→ Required action
Return every record in full. Match each one exactly.
*** Data for this exercise ***
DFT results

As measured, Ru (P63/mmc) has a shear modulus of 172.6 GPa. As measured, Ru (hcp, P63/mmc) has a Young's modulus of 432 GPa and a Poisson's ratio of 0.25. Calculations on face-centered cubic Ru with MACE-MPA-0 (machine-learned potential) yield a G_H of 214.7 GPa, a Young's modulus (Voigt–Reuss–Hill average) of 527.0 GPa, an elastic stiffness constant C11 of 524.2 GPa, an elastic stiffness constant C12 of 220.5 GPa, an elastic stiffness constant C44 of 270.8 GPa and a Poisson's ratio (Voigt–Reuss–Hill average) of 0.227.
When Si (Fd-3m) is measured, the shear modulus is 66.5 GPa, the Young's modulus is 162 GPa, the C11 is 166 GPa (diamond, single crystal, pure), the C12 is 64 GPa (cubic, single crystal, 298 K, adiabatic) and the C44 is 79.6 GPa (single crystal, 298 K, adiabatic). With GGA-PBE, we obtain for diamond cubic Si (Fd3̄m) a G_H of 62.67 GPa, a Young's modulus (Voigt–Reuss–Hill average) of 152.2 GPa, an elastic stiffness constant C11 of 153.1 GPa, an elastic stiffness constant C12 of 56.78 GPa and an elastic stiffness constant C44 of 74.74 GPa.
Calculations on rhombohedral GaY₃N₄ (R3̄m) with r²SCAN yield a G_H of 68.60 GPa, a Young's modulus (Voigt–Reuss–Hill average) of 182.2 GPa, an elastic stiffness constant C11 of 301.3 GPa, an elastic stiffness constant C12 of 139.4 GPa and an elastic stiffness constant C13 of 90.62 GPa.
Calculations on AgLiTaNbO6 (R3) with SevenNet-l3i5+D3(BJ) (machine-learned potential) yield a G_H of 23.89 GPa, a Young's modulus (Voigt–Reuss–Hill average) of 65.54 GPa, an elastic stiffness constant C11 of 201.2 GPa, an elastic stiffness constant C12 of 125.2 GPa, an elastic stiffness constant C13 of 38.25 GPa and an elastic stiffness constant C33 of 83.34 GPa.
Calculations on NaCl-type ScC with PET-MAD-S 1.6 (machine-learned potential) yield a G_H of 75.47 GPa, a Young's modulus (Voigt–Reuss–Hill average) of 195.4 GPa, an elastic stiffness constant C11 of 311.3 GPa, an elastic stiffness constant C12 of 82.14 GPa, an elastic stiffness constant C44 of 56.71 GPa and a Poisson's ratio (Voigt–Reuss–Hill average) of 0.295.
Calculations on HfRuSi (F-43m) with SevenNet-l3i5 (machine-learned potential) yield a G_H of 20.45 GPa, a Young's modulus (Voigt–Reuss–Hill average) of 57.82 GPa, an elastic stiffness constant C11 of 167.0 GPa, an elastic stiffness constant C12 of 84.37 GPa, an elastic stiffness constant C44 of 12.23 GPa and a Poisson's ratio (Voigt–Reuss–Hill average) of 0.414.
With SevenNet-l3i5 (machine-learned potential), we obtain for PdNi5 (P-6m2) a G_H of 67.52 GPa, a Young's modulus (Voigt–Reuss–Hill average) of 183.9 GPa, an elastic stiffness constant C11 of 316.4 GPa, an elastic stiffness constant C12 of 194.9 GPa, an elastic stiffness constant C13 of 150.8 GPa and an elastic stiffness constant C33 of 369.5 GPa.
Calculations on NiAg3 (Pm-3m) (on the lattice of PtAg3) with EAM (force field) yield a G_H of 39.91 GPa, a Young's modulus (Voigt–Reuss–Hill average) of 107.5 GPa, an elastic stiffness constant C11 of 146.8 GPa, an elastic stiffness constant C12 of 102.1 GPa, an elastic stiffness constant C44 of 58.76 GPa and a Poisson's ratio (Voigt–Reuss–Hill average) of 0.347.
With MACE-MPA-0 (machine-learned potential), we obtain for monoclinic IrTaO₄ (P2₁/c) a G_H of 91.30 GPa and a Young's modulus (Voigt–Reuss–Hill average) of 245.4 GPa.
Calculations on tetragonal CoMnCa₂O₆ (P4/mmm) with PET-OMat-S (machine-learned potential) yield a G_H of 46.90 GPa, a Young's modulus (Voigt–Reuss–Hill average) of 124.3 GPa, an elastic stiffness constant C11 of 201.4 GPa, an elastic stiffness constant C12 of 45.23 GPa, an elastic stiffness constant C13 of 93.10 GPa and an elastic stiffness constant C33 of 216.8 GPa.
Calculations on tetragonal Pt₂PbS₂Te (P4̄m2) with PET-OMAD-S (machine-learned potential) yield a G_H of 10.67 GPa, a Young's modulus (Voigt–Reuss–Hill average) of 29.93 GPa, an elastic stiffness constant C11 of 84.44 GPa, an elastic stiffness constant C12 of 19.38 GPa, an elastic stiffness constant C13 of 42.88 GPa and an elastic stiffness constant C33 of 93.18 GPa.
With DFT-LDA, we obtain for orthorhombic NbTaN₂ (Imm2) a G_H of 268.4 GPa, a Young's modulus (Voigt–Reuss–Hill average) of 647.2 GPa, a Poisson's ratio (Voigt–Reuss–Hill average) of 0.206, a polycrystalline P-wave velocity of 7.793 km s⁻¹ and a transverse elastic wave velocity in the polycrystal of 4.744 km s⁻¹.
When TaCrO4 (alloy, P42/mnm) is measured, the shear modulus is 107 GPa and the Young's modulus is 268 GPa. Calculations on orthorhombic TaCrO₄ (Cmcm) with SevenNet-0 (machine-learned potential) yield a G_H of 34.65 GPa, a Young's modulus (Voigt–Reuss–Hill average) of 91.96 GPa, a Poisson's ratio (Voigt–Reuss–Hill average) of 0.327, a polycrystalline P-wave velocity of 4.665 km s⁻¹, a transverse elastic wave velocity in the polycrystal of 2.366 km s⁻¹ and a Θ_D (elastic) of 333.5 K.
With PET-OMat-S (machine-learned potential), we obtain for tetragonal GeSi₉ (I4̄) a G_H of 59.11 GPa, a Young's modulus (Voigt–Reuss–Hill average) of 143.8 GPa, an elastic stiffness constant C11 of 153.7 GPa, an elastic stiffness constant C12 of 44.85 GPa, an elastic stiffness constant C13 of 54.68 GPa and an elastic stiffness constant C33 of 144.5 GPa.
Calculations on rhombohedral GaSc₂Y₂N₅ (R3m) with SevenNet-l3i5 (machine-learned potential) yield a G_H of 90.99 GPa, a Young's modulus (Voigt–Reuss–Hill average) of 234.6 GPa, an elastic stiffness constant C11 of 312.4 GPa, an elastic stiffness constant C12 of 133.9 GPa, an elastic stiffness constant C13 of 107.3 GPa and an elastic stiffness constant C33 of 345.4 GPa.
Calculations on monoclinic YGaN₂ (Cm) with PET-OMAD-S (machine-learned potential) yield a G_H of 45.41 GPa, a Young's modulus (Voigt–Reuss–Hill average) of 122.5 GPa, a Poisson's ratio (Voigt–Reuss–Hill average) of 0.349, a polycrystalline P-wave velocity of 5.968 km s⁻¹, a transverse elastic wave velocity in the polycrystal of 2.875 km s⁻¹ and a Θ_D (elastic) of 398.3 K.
*** End of Data for this exercise ***
→ Solution
DFT results

As measured, Ru (P63/mmc) has a shear modulus of 172.6 GPa. As measured, Ru (hcp, P63/mmc) has a Young's modulus of 432 GPa and a Poisson's ratio of 0.25. Calculations on face-centered cubic Ru with MACE-MPA-0 (machine-learned potential) yield a G_H of 214.7 GPa, a Young's modulus (Voigt–Reuss–Hill average) of 527.0 GPa, an elastic stiffness constant C11 of 524.2 GPa, an elastic stiffness constant C12 of 220.5 GPa, an elastic stiffness constant C44 of 270.8 GPa and a Poisson's ratio (Voigt–Reuss–Hill average) of 0.227.
When Si (Fd-3m) is measured, the shear modulus is 66.5 GPa, the Young's modulus is 162 GPa, the C11 is 166 GPa (diamond, single crystal, pure), the C12 is 64 GPa (cubic, single crystal, 298 K, adiabatic) and the C44 is 79.6 GPa (single crystal, 298 K, adiabatic). With GGA-PBE, we obtain for diamond cubic Si (Fd3̄m) a G_H of 62.67 GPa, a Young's modulus (Voigt–Reuss–Hill average) of 152.2 GPa, an elastic stiffness constant C11 of 153.1 GPa, an elastic stiffness constant C12 of 56.78 GPa and an elastic stiffness constant C44 of 74.74 GPa.
Calculations on rhombohedral GaY₃N₄ (R3̄m) with r²SCAN yield a G_H of 68.60 GPa, a Young's modulus (Voigt–Reuss–Hill average) of 182.2 GPa, an elastic stiffness constant C11 of 301.3 GPa, an elastic stiffness constant C12 of 139.4 GPa and an elastic stiffness constant C13 of 90.62 GPa.
Calculations on AgLiTaNbO6 (R3) with SevenNet-l3i5+D3(BJ) (machine-learned potential) yield a G_H of 23.89 GPa, a Young's modulus (Voigt–Reuss–Hill average) of 65.54 GPa, an elastic stiffness constant C11 of 201.2 GPa, an elastic stiffness constant C12 of 125.2 GPa, an elastic stiffness constant C13 of 38.25 GPa and an elastic stiffness constant C33 of 83.34 GPa.
Calculations on NaCl-type ScC with PET-MAD-S 1.6 (machine-learned potential) yield a G_H of 75.47 GPa, a Young's modulus (Voigt–Reuss–Hill average) of 195.4 GPa, an elastic stiffness constant C11 of 311.3 GPa, an elastic stiffness constant C12 of 82.14 GPa, an elastic stiffness constant C44 of 56.71 GPa and a Poisson's ratio (Voigt–Reuss–Hill average) of 0.295.
Calculations on HfRuSi (F-43m) with SevenNet-l3i5 (machine-learned potential) yield a G_H of 20.45 GPa, a Young's modulus (Voigt–Reuss–Hill average) of 57.82 GPa, an elastic stiffness constant C11 of 167.0 GPa, an elastic stiffness constant C12 of 84.37 GPa, an elastic stiffness constant C44 of 12.23 GPa and a Poisson's ratio (Voigt–Reuss–Hill average) of 0.414.
With SevenNet-l3i5 (machine-learned potential), we obtain for PdNi5 (P-6m2) a G_H of 67.52 GPa, a Young's modulus (Voigt–Reuss–Hill average) of 183.9 GPa, an elastic stiffness constant C11 of 316.4 GPa, an elastic stiffness constant C12 of 194.9 GPa, an elastic stiffness constant C13 of 150.8 GPa and an elastic stiffness constant C33 of 369.5 GPa.
Calculations on NiAg3 (Pm-3m) (on the lattice of PtAg3) with EAM (force field) yield a G_H of 39.91 GPa, a Young's modulus (Voigt–Reuss–Hill average) of 107.5 GPa, an elastic stiffness constant C11 of 146.8 GPa, an elastic stiffness constant C12 of 102.1 GPa, an elastic stiffness constant C44 of 58.76 GPa and a Poisson's ratio (Voigt–Reuss–Hill average) of 0.347.
With MACE-MPA-0 (machine-learned potential), we obtain for monoclinic IrTaO₄ (P2₁/c) a G_H of 91.30 GPa and a Young's modulus (Voigt–Reuss–Hill average) of 245.4 GPa.
Calculations on tetragonal CoMnCa₂O₆ (P4/mmm) with PET-OMat-S (machine-learned potential) yield a G_H of 46.90 GPa, a Young's modulus (Voigt–Reuss–Hill average) of 124.3 GPa, an elastic stiffness constant C11 of 201.4 GPa, an elastic stiffness constant C12 of 45.23 GPa, an elastic stiffness constant C13 of 93.10 GPa and an elastic stiffness constant C33 of 216.8 GPa.
Calculations on tetragonal Pt₂PbS₂Te (P4̄m2) with PET-OMAD-S (machine-learned potential) yield a G_H of 10.67 GPa, a Young's modulus (Voigt–Reuss–Hill average) of 29.93 GPa, an elastic stiffness constant C11 of 84.44 GPa, an elastic stiffness constant C12 of 19.38 GPa, an elastic stiffness constant C13 of 42.88 GPa and an elastic stiffness constant C33 of 93.18 GPa.
With DFT-LDA, we obtain for orthorhombic NbTaN₂ (Imm2) a G_H of 268.4 GPa, a Young's modulus (Voigt–Reuss–Hill average) of 647.2 GPa, a Poisson's ratio (Voigt–Reuss–Hill average) of 0.206, a polycrystalline P-wave velocity of 7.793 km s⁻¹ and a transverse elastic wave velocity in the polycrystal of 4.744 km s⁻¹.
When TaCrO4 (alloy, P42/mnm) is measured, the shear modulus is 107 GPa and the Young's modulus is 268 GPa. Calculations on orthorhombic TaCrO₄ (Cmcm) with SevenNet-0 (machine-learned potential) yield a G_H of 34.65 GPa, a Young's modulus (Voigt–Reuss–Hill average) of 91.96 GPa, a Poisson's ratio (Voigt–Reuss–Hill average) of 0.327, a polycrystalline P-wave velocity of 4.665 km s⁻¹, a transverse elastic wave velocity in the polycrystal of 2.366 km s⁻¹ and a Θ_D (elastic) of 333.5 K.
With PET-OMat-S (machine-learned potential), we obtain for tetragonal GeSi₉ (I4̄) a G_H of 59.11 GPa, a Young's modulus (Voigt–Reuss–Hill average) of 143.8 GPa, an elastic stiffness constant C11 of 153.7 GPa, an elastic stiffness constant C12 of 44.85 GPa, an elastic stiffness constant C13 of 54.68 GPa and an elastic stiffness constant C33 of 144.5 GPa.
Calculations on rhombohedral GaSc₂Y₂N₅ (R3m) with SevenNet-l3i5 (machine-learned potential) yield a G_H of 90.99 GPa, a Young's modulus (Voigt–Reuss–Hill average) of 234.6 GPa, an elastic stiffness constant C11 of 312.4 GPa, an elastic stiffness constant C12 of 133.9 GPa, an elastic stiffness constant C13 of 107.3 GPa and an elastic stiffness constant C33 of 345.4 GPa.
Calculations on monoclinic YGaN₂ (Cm) with PET-OMAD-S (machine-learned potential) yield a G_H of 45.41 GPa, a Young's modulus (Voigt–Reuss–Hill average) of 122.5 GPa, a Poisson's ratio (Voigt–Reuss–Hill average) of 0.349, a polycrystalline P-wave velocity of 5.968 km s⁻¹, a transverse elastic wave velocity in the polycrystal of 2.875 km s⁻¹ and a Θ_D (elastic) of 398.3 K.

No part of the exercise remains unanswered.